I was a little disappointed by Granados's orchestral works, which were relatively recently made available by ASV. Fernando Obradors (1897-1945) is not primarily famous for his orchestral music either, but rather for some stage works and songs. It turns out, however, that this time around ASV's exploration has yielded something really worth reviving. His El Poema de la Jungle is not particularly Spanish in sound (though one would perhaps not expected that from the title in any case), but an excellently constructed, brilliantly scored impressionistic score reminiscent of Charles Koechlin's Jungle Book cycle but far more concentrated.
The first movement is stirring, vibrant and poetic, capturing a densely vital, hot, hazy vision of the jungle, overall peaceful, but noble and mysterious at the same time and shimmering and teeming with life. The second movement is a beautifully enchanting, fragrant, impressionistic Nocturne and the third movement a marvelous, powerful and sweeping tone poem. The style is indebted to Debussy and Ravel, to be sure, but the effect is pretty spectacular.

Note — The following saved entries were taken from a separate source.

Rough figures, taken from calculations and perturbed at random.

Next is Ga- or In-site Sn at the In0.25Ga0.75As-on-GaAs(001) interface (1.56·10¹⁴ at./cm²), where approximate r2SCAN meta-GGA puts the E_seg (relative to bulk GaAs) at -0.10 eV.
Within approximate r2SCAN meta-GGA, the E_seg (relative to bulk In0.5Al0.5As) for the In0.5Al0.5As/InP(001) heterojunction with an interfacial F interstitial (0.72·10¹⁴ at./cm²) comes to about 0.04 eV.
[approximate r2SCAN meta-GGA] The E_seg (relative to bulk In0.5Ga0.5P) for Mn in place of Ga or In at the interface of In0.5Ga0.5P on GaAs(001) (1.56×10¹⁴ per cm²) is about -0.03 eV.
Turning to Se replacing As at the interface between Al0.5Ga0.5As and the GaAs(001) substrate (1.56·10¹⁴ at./cm²), the approximate HSE06 hybrid DFT E_seg (relative to bulk Al0.5Ga0.5As) amounts to about 0.04 eV.

Machine-learning estimates, not calculations

R-3m PtTe(0001)/Fm-3m TmN(100) was studied in ML-estimated r2SCAN+rVV10 (remark: this method failed a lab check: work of separation), where its work of separation W_sep equals 0.82 J m⁻².
K(110) deposited on MnP-structured PtSi(011) was studied in ML-estimated r2SCAN+rVV10 (remark: this method has passed no lab check, and failed one on pairs that react), where its work of separation W_sep equals 1.44 J m⁻².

Machine-learning estimates, not calculations

β-Ga2O3, Mo on Ga's site next to a vacancy of Ga
functional: ML-predicted HSE06
binding energy (positive if they attract) (Mo_Ga(+2) + v_Ga(0) → Mo_Ga–v_Ga(+2)): 1.69 eV

Al2O3 (C2/m), -1 state of Ta on Al moving with a neighbouring V_Al, θ-phase
functional: ML-HSE06
kinetic barrier to long-range diffusion: 2.82 eV

aluminum nitride, substitutional Cl impurity at the N site paired with the vanadium interstitial
functional: estimated DFT-HSE06
E_b (energy released on pairing) for E_F at the CBM: 1.15 eV

monoclinic ZrO2 (P21/c), As at a site normally held by O immediately neighbouring the Li interstitial
functional: ML-estimated HSE06
binding energy at E_F = the conduction band's bottom: 0.33 eV

HfZrO4 (Pc), complex of a Na_Hf substitution and Ta at a Hf site, an ordered alloy
functional: ML-predicted HSE06
pair binding energy at total charge +1: 0.24 eV

In0.5Ga0.5As, with In and Ga in alternate (001) planes (the real alloy is mostly random), Ag on Ga's site next to interstitial Li
functional: ML-predicted HSE06
binding energy, neutral complex from neutral partners: 1.01 eV

bixbyite In2O3 (Ia-3), As_O-N_O complex
functional: ML-estimated HSE06
remark: shallow levels aren't counted
position of the +2/0 level above the VBM: 2.17 eV

α-quartz SiO2, vacant Si site paired with a K_i interstitial
functional: estimated HSE06
remark: shallow levels aren't counted
E_C − ε(0/-1): 4.75 eV

monoclinic HfO2 (P21/c), F_i-Fe_i complex
functional: ML-estimated HSE06
binding energy (positive if they attract) (F_i(-1) + Fe_i(+1) → F_i–Fe_i(0)): 0.53 eV

wurtzite BeO, Na on Be's site next to Si on Be's site
functional: ML-estimated HSE06
charge-conserving binding energy for Na_Be(0) + Si_Be(+2) → Na_Be–Si_Be(+2): 0.31 eV

rutile SnO2, Li_Sn-Co_i complex
functional: estimated HSE06
remark: shallow levels aren't counted
depth of the +2/+1 level below the CBM: 2.64 eV

wurtzite ZnO (P63mc), substitutional Ag on the Zn site immediately neighbouring the V_O defect
functional: ML-estimated HSE06
remark: shallow levels aren't counted
+1/-1 transition level relative to the CBM (downward): 0.52 eV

Machine-learning estimates, not calculations

monoclinic Ga2O3, P-on-O substitution next to Si at a site normally held by O by estimated HSE06 (remark: shallow levels aren't counted) → transition level for +5/+3 relative to the VBM 1.22 eV
monoclinic HfO2, complex of Ag in place of one Hf atom and a Fe atom at an interstitial site by ML-estimated HSE06 → binding energy when E_F lies at mid-gap 1.96 eV
diamond-cubic Ge in Fd-3m, silicon replacing a germanium atom beside chromium replacing a germanium atom by ML-predicted HSE06 → defect-pair binding energy for Cr_Ge(0) + Si_Ge(0) → Cr_Ge–Si_Ge(0) -0.04 eV
wurtzite GaN, F_i defect with the Cr interstitial as its nearest neighbour by ML-estimated HSE06 → binding energy of the complex formed via Cr_i(+1) + F_i(-1) → Cr_i–F_i(0) 0.98 eV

However they are worded, all statements below give machine-learned estimates of the named method's results, not calculations or measurements. Some random noise has been added.

The surrogate DFT-r2SCAN data give the separation energy per unit area (after relaxation, impurity kept on the side that minimizes the energy) for Sb(0001) on delafossite-structured PdCoO₂(01-12) with 6.6 atoms of Ti per square nanometre trapped beneath the film (remark: not checked against measurements) as 0.1 J m-2.
Based on surrogate DFT-r2SCAN, the relaxed work of adhesion for CoAl(110) in contact with rock salt-structured MgO(001) across an interface containing N at 0.40 monolayer coverage (remark: not checked against measurements) is estimated at 1.0 J m-2.
The complex binding energy for neutral pair from neutral constituents (positive = bound) that surrogate DFT-HSE06 assigns to a S–W defect pair (S_Si–W_Si) in zincblende Si0.5Ge0.5 (chemically ordered alloy) is about 1.75 eV.
Checked the surrogate DFT-HSE06 E_bind (positive means attraction) for neutral defects for the arsenic-titanium pair (As_Sn–Ti_i) in tetragonal tin monoxide and got about 0.3 eV.
Our surrogate r2SCAN+rVV10 estimate of the relaxed film-substrate work of separation for CuZn(110) on ζ-Fe2N-structured Mo₂C(111) with 3.4 F atoms per square nanometre between them (remark: this method has passed no lab check, and failed one on pairs that react) is about 1.7 J m-2.
Surrogate DFT-HSE06 | the complex formed by the H interstitial and an As-for-Sr substitution in tetragonal SrTiO<sub>3</sub> (I4/mcm) | association energy (energy cost of separating the pair) for neutral defects | 1.1 eV
Property: incremental interstitial binding energy; system: one C atom in an interstitial position attached to a vacancy decorated with four Ga on adjacent substitutional sites in silicon-I (remark: all defects neutral); surrogate DFT-HSE06 value: 4.31 eV.

Surrogate-model predictions

## bixbyite In2O3 (Ia-3), S_O-O_i complex
estimated HSE06 results
complex binding energy with E_F at mid-gap: 1.98 eV

## rutile GeO2 (P42/mnm), 1NN complex of a single In atom replacing Ge with Zn substituting for Ge
surrogate HSE06 results
binding energy evaluated at mid-gap: -0.79 eV

## 4H-SiC, single Mn interstitial as a nearest neighbour of a single Si atom replacing C
surrogate HSE06 results
complex binding energy with E_F at mid-gap: 0.82 eV

## diamond, S on C's site next to interstitial Fe
ML-predicted HSE06 results
stabilization energy of the pair in S_C(0) + Fe_i(-1) → S_C–Fe_i(-1): 2.85 eV

## litharge-type SnO, substitutional Si on the O sublattice diffusing with a O vacancy in charge state +2
estimated r2SCAN results
migration barrier: 1.59 eV

## hexagonal La2O3, nearest-neighbour pair of a single Mn interstitial and an interstitial H atom
estimated HSE06 results
binding energy (attraction positive) for H_i(+1) + Mn_i(+2) → H_i–Mn_i(+3): -0.05 eV

## wurtzite BeO, Cl_i interstitial next to a Na atom at an interstitial site
estimated HSE06 results
binding energy with the Fermi level at mid-gap: 0.04 eV

## quartz (SiO₂) (P3₂21, no. 154), vanadium interstitial adjacent to the vanadium interstitial
surrogate HSE06 results
remark: shallow levels aren't counted
transition level below conduction band (+2/+1): 3.89 eV

## crystalline InGaZnO4, with Ga and Zn ordered in rows, complex of P in place of one In atom and Ti substituting for Ga
ML-predicted HSE06 results
binding energy, neutral complex from neutral partners: 0.26 eV

## silicon, Fe_i interstitial paired with a H_i interstitial
ML-estimated HSE06 results
binding energy for E_F pinned at the valence band's top: -0.02 eV

## Si3N4 (P63/m), vanadium migration by the interstitial mechanism, β-phase, charge +1
estimated r²SCAN results
migration barrier: 0.62 eV

## monoclinic ZrO2, first-neighbour pair formed by a single Mg atom replacing Zr and Zr at an interstitial site
ML-estimated HSE06 results
binding energy of the neutral pair: 7.8 eV

## InP (F-43m), Nb migration by the interstitial mechanism, zinc-blende, charge +1
ML-predicted r2SCAN results
rate-limiting migration barrier: 1.14 eV

## diamond-cubic Ge (Fd-3m), Pt in place of one Ge atom next to substitutional Sn on the Ge sublattice
ML-estimated HSE06 results
binding energy (Fermi level at mid-gap): 0.18 eV

## polar orthorhombic HfO2 (Pca21), Cd in place of one Hf atom next to N replacing an O atom
ML-predicted HSE06 results
energy lowering upon pairing, Cd_Hf(0) + N_O(+3) → Cd_Hf–N_O(+3): 3.26 eV

## α-Al2O3 (R-3c), single I atom replacing O and a single Cd atom replacing Al side by side
ML-HSE06 results
remark: shallow levels aren't counted
transition level for 0/-2 relative to the VBM: 7.66 eV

Machine-learning estimates, not calculations

At the ML-r2SCAN+rVV10 level, R-3m HgIn(10-14)/Cmcm ZrSi<sub>2</sub>(001) shows a work of interfacial separation of 1.41 J/m2. At the ML-r2SCAN+rVV10 level, I4/mmm MoSi2(101) on Cmcm FeAl6(100) shows a work of interfacial separation of 2.71 J/m2. At the ML-r2SCAN+rVV10 level, Pm-3n Cr<sub>3</sub>Si(110)/R-3m Bi(01-12) shows a work of interfacial separation of 3.11 J/m2. At the ML-r2SCAN+rVV10 level, the WSi<sub>2</sub>(001)–RuAl(110) interface (remark: this method has passed no lab check, and failed one on pairs that react) shows a work of separation (WoS) of 4.24 J/m2. According to ML-r2SCAN+rVV10, F-43m GaAs(110)/P6<sub>3</sub>/mmc AgCoO<sub>2</sub>(10-10) has a work of interfacial separation of 0.97 J/m2. According to ML-r2SCAN+rVV10, P-3m1 PtSe<sub>2</sub>(0001)/Fm-3m ZrO<sub>2</sub>(111) (remark: this method failed a lab check: work of separation) has a work of interfacial separation of 0.56 J/m2. At the ML-r2SCAN+rVV10 level, Pm-3m PdCu<sub>3</sub>(100)/R-3 NiTiO<sub>3</sub>(0001) (remark: this method failed a lab check: work of separation) shows a work of interfacial separation of 1.59 J/m2. According to ML-r2SCAN+rVV10, P6<sub>3</sub>mc GaN(0001)B/P6<sub>3</sub>/mmc LiO(0001) has a work of interfacial separation of 2.22 J/m2. At the ML-r2SCAN+rVV10 level, the TiB(101)–Sn(100) interface (remark: this method has passed no lab check, and failed one on pairs that react) shows a work of separation (WoS) of 2.3 J/m2. According to ML-r2SCAN+rVV10, Pnma IrGe(011)/R-3m RbTbSe<sub>2</sub>(0001) (remark: this method failed a lab check: work of separation) has a work of interfacial separation of 0.44 J/m2. At the ML-r2SCAN+rVV10 level, Im-3m W(111) on P-6m2 NbN(10-10) shows a work of interfacial separation of 3.22 J/m2. According to ML-r2SCAN+rVV10, Pm-3m MgAg(100) on Pnma MoGe2(001) has a work of interfacial separation of 2.24 J/m2.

Estimates for ideal, clean interfaces

At the ML-r2SCAN+rVV10 level, cubic ScPt3(110) grown on cubic Cu3NbSe4(110) (remark: this method failed a lab check: work of separation) shows an ideal work of separation (W_sep) of 2.2 J m-2.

Surrogate-model predictions

a tetragonal La2BiO2(101)/tetragonal WSi2(101) stack was studied in ML-predicted r2SCAN+rVV10, where its work of separation equals 1.42 J/m².
a cubic Ti2C(110)/orthorhombic ScAlO3(100) stack was studied in ML-predicted r2SCAN+rVV10 (remark: this method failed a lab check: work of separation), where its work of separation equals 2.24 J/m².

Estimates for ideal, clean interfaces

Pmn21 WTe2(001) on P63/mmc RhTe(10-10) | ML-estimated r2SCAN+rVV10 | interface separation energy: 0.3 J/m²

Machine-learning estimates, not calculations

crystal, method, remark, W_sep [J/m2]
hexagonal Co (0001) on a hexagonal Ti5Si3 (0001) substrate, ML-estimated r²SCAN+rVV10, -, 4.3
orthorhombic CoGe2 (110) on a tetragonal NbP (101) substrate, ML-estimated r²SCAN+rVV10, -, 3.2
trigonal Hf2N2S (0001) on an orthorhombic CaSO4 (001) substrate, ML-estimated r²SCAN+rVV10, -, 0.6
tetragonal Ta4N5 (100) on a tetragonal La2O2Te (101) substrate, ML-estimated r²SCAN+rVV10, this method failed a lab check: work of separation, 1.4
trigonal Ag2BaS2 (0001) on a tetragonal BaTe2 (100) substrate, ML-estimated r²SCAN+rVV10, -, 0.6
Im-3 IrAs3(100) on I4/mmm Ba2ZnN2(001), ML-estimated r²SCAN+rVV10, -, 1.3
orthorhombic SrNbO3 (010) on an orthorhombic IrGe (001) substrate, ML-estimated r²SCAN+rVV10, -, 1.9
Pm-3m ZrIr3(110) on C2/m Ga2O3(100), ML-estimated r²SCAN+rVV10, this method failed a lab check: work of separation, 1.6
hexagonal WC (10-10) on a perovskite Ti3AlC (100) substrate, ML-estimated r²SCAN+rVV10, -, 4.6
Fd-3m ZrW2(110) on Im-3m Na(110), ML-estimated r²SCAN+rVV10, -, 1.5
I4/mmm Tb2O2Te(102) on P-3m1 ThCu2P2(10-11), ML-estimated r²SCAN+rVV10, -, 1.1
CuZn (110) coating on KMgF3 (110), ML-estimated r²SCAN+rVV10, this method failed a lab check: a work of adhesion's change between two substrates, 0.4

The second symphony of Gabriel Rodó (1904-1963) - who seems to be barely if at all represented on disc apart from this release - is similarly convincing though slightly more introvert and challenging compared to Obradors's gloriously colorful tone painting. The first movement opens meditatively before launching into a romantically sweeping drama. The second is an exciting and excitable scherzo and the slow movement is troubled, even slightly painful. The finale, however, is colorful, dazzling and confident. Overall this is an invigorating and rewarding work, well worth the acquaintance of anyone with even a passing interest in twentieth century symphonism.
The Orquesta Filarmónica de Gran Canaria clearly enjoys themselves and if there are moments of rough ensemble (some of the attacks may be less than ideally sharply defined) these are more than made up for by the general color and buoyancy of these performances. The sound is also very fine, and this is all in all a splendid release, enthusiastically recommended.